RE: [PATCH] net: fec: handle page_pool_dev_alloc_pages error

From: Wei Fang
Date: Tue Dec 24 2024 - 20:39:14 EST


> I will simplify it.
>
> >> @@ -1943,10 +1943,12 @@ static int fec_enet_rx_napi(struct napi_struct
> >> *napi, int budget)
> >> struct fec_enet_private *fep = netdev_priv(ndev);
> >> int done = 0;
> >>
> >> + fep->rx_err_nomem = false;
> >> +
> >> do {
> >> done += fec_enet_rx(ndev, budget - done);
> >> fec_enet_tx(ndev, budget);
> >> - } while ((done < budget) && fec_enet_collect_events(fep));
> >> + } while ((done < budget) && !fep->rx_err_nomem &&
> >> fec_enet_collect_events(fep));
> >
> > Is the condition "!fep->rx_err_nomem" necessary here?
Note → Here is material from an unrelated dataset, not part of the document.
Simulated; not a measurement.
{"formula": "Mg2Rh3Zn", "space_group": "Cmmm", "property": "surface energy and work function", "of": {"face": "(0 0 1)", "termination": "half a plane of Rh, with Mg2Zn at 1.54 Å beneath it as cut"}, "method": {"name": "r²SCAN on a slab", "program": "dft", "known_error": "In our r²SCAN tests, work functions were 0.2 eV too low on average and up to 0.7 (37 faces of 16 crystals), and five elements' mean surface energies within 21% of measurement; compounds' are untested."}, "notes": ["The surface stress is rough: in our test on one face of a metal, it went from 0.8 to 1.9 N/m with the mesh and the thickness.", "The cut leaves half of one plane on each side, and a face that ends in a whole plane can have very different values.", "The cut breaks 28.8 Mg–Rh (2.64 to 2.69 Å), 18.0 Rh–Rh (3.07 to 3.14 Å), 14.4 Rh–Zn (2.59 to 2.64 Å) and 7.2 Mg–Mg (3.07 Å) bonds per nm², for the two new faces together.", "The slab is bare and stoichiometric. A learned potential (PET-OMat) chose its cut and starting positions, from which r²SCAN relaxed it. A reconstruction may have been missed, and no other thickness was tried."], "structure": {"cell": {"a": 4.298, "b": 12.919, "c": 3.07}, "sites": [["Mg", "4i", 0, 0.3325, 0], ["Rh", "2c", 0.5, 0, 0.5], ["Rh", "4j", 0, 0.1615, 0.5], ["Zn", "2a", 0, 0, 0]], "relaxed_in": "r²SCAN", "starting_structure": "a calculated one from the Alexandria database", "slab": {"atoms": 60, "thickness_A": 15.4, "surface_cell": {"a": 4.3, "b": 12.92, "gamma": 90.0}}}, "values": {"surface_energy_J_per_m2": 1.99, "work_function_eV": 4.01, "tensile_surface_stress_averaged_over_directions_N_per_m": 0.3, "outer_atoms_move_out_from_slab_middle_A": {"Rh": {"least": -0.35, "greatest": -0.06}}}, "ground_state": {"method": "r²SCAN", "program": "dft", "energy_above_hull_meV_per_atom": 0, "magnetic_order": "none"}, "notes_on_the_results": {"notes": ["Another cut of this face gives 1.94 J/m², as the mean of its two sides."]}, "run_times": {"this_property": ["The learned potential PET-OMat, first guess at the structure, which DFT may not use (6 atoms): 6 s on 4 vCPUs (Intel Xeon).", "The learned potential PET-OMat, screening and relaxations of candidate slabs, 3 runs (at most 112 atoms): from 44 s (1 face) to 2.4 min (13 faces) on 16 vCPUs, summing to 4.0 min.", "r²SCAN relaxation in a fixed cell, 5 runs (cell with vacuum): from 8 s (12 atoms, 108 k-points, 4 steps) to 1.8 min (60 atoms, 27 k-points, 7 steps) on 16 vCPUs, summing to 4.8 min.", "r²SCAN single point, 3 runs: from 40 s (12 atoms, 234 k-points, cell with vacuum) to 46 s (6 atoms, 2,304 k-points) on 4 vCPUs (Intel Xeon), summing to 2.2 min.", "r²SCAN single point, 7 runs: from 11 s (6 atoms, 2,574 k-points) to 2.8 min (60 atoms, 65 k-points, cell with vacuum) on 16 vCPUs, summing to 9.1 min.", "Together these used 4.9 vCPU-hours.", "These runs were for 5 cuts of its faces together."]}}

If not, then there
> > is no need to add this variable to fec_enet_private.
>
> For my test case it often seems to loop forever without making any
> progress unless I add that condition.
>
> > One situation I am concerned about is that when the issue occurs, the Rx
> > rings are full. At the same time, because the 'done < budget' condition is
> > met, the interrupt mode will be used to receive the packets. However,
> > since the Rx rings are full, no Rx interrupt events will be generated. This
> > means that the packets on the Rx rings may not be received by the CPU
> > for a long time unless Tx interrupt events are generated.
>
> These are the types of things I was worried might exist with my patch.
>
> > Another approach is to discard the packets when the issue occurs, as
> > shown below. Note that the following modification has not been verified.
> >
> > -static void fec_enet_update_cbd(struct fec_enet_priv_rx_q *rxq,
> > +static int fec_enet_update_cbd(struct fec_enet_priv_rx_q *rxq,
> > struct bufdesc *bdp, int index)
> > {
> > struct page *new_page;
> > dma_addr_t phys_addr;
> >
> > new_page = page_pool_dev_alloc_pages(rxq->page_pool);
> > - WARN_ON(!new_page);
> > + if (unlikely(!new_page))
> > + return -ENOMEM;
> > +
> > rxq->rx_skb_info[index].page = new_page;
> >
> > rxq->rx_skb_info[index].offset = FEC_ENET_XDP_HEADROOM;
> > phys_addr = page_pool_get_dma_addr(new_page) +
> FEC_ENET_XDP_HEADROOM;
> > bdp->cbd_bufaddr = cpu_to_fec32(phys_addr);
> > +
> > + return 0;
> > }
> >
> > static u32
> > @@ -1771,7 +1775,10 @@ fec_enet_rx_queue(struct net_device *ndev, int
> budget, u16 queue_id)
> > pkt_len,
> > DMA_FROM_DEVICE);
> > prefetch(page_address(page));
> > - fec_enet_update_cbd(rxq, bdp, index);
> > + if (fec_enet_update_cbd(rxq, bdp, index)) {
> > + ndev->stats.rx_dropped++;
> > + goto rx_processing_done;
> > + }
> >
> > if (xdp_prog) {
> > xdp_buff_clear_frags_flag(&xdp);
>
> Thanks for the suggestion. I had considered something similar but I was
> not sure it was safe to just jump to rx_processing_done at that point in
> the code. I will try your patch and if it seems to work okay I will
> submit a new version.

Okay, but this is just an example, the official modification still needs to be
improved, such as moving 'goto rx_processing_done' statement before
dma_sync_single_for_cpu().

>
> I probably will not have time to work on this further until the new year.
>

Ok, thanks a lot for helping fix this.